Capstone project

25 Years of Vegetation Change on Santa Rosa Island

Human land use of Santa Rosa Island dates back 13,000 years, starting with the island Chumash before ranching was introduced in 1843. Non-native ungulate populations were present on the island for over a 150 years. Intensive grazing led to replacement of native woodland, chaparral, and scrub vegetation with European grassland and vegetation patchiness. Following creation of Channel Islands National Park in 1986, all non-native grazers were targeted for removal to restore native vegetation on the island. The removal of non-native species from an ecosystem can be critical for the recovery process of native vegetation. By examining multiple data sources we were able to generalize land use management with respect to cattle accessibility on Santa Rosa Island. Vegetation classification as well as a terrain investigation was conducted on two remotely sensed images via GIS. Image one was created using a Landsat 7 image and regions of interest (ROIs) in order to delineate vegetation classes. Image two was modified from a Landsat 7 image to have the same classifications as image one.
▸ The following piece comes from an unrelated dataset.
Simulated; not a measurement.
{"formula": "FeSi", "space_group": "P2_13", "property": "the band gap in LAK, TASK, mTASK or HLE17, semilocal stand-ins for a hybrid", "method": {"name": "a meta-GGA made for gaps, starting from the crystal as relaxed in r²SCAN", "program": "VASP 6.6.1", "settings": {"functional": "HLE17"}, "run_in": "HLE17", "in_general": "Each meta-GGA is self-consistent on the ground state's structure and magnetic order, without spin–orbit coupling. In our tests against measured gaps, mean errors for s–p semiconductors and wide-gap insulators were: TASK +0.1 and −0.5 eV, mTASK +0.4 and +0.5, LAK −0.2 and −2.4, HLE17 −0.3 and −1.7, and r²SCAN −0.6 and −2.5. All were low for oxides with empty d shells, and TASK averaged −0.7 in oxides and fluorides. VASP gives the levels, and our own scripts find the band edges. Any check in GPAW calls Libxc through a wrapper of our own for LAK and HLE17, and makes some of its PAW files afresh.", "caveats": ["HLE17's authors scaled its exchange and correlation empirically, partly to match semiconductors' measured band gaps, and this crystal may have been among those used."]}, "values": {"band_gap_in_HLE17_in_eV": 0, "excess_of_the_least_direct_gap_over_the_band_gap_in_HLE17_in_eV": null}, "structure": {"cell": {"a": 4.445}, "sites": [["Fe", "4a", 0.1109, 0.1109, 0.1109], ["Si", "4a", 0.4052, 0.4052, 0.4052]], "relaxed_in": "r²SCAN", "starting_structure": "a calculated one from the Materials Project"}, "notes_on_the_results": {"notes": ["Band gap in HLE17, by VASP, on the structure and in the magnetic order that r²SCAN gave: none, as the valence and conduction bands overlap, by at least 0.39 eV. It keeps the ground state's symmetry and order of moments, so a gapped state with the orbitals or the charges ordered otherwise would be missed.", "Band gap in r²SCAN itself, by our DFT code in the ground state: none, as the valence and conduction bands overlap, by at least 0.46 eV.", "Moments within atomic spheres in HLE17: Fe 1.53 to 1.75 μB (r²SCAN has 1.16 to 1.50)."]}, "run_times": {"this_calculation": ["VASP, HLE17 ground state and band-edge search, including its r²SCAN start (16 atoms, 147 k-points, spin-polarised): 63 min on 16 vCPUs (Intel Xeon)."]}}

The terrain analysis completed on both images examined slope, aspect, concave, and convex curvatures in order to estimate cattle accessibility with respect to vegetation change. By analyzing these factors and their synergistic affects informed us about general rules associated with accessibility and change in vegetation. Accessibility as well as abiotic factors played a role in determining the land management practices as well as the degree of vegetation change from 1991 to 2015.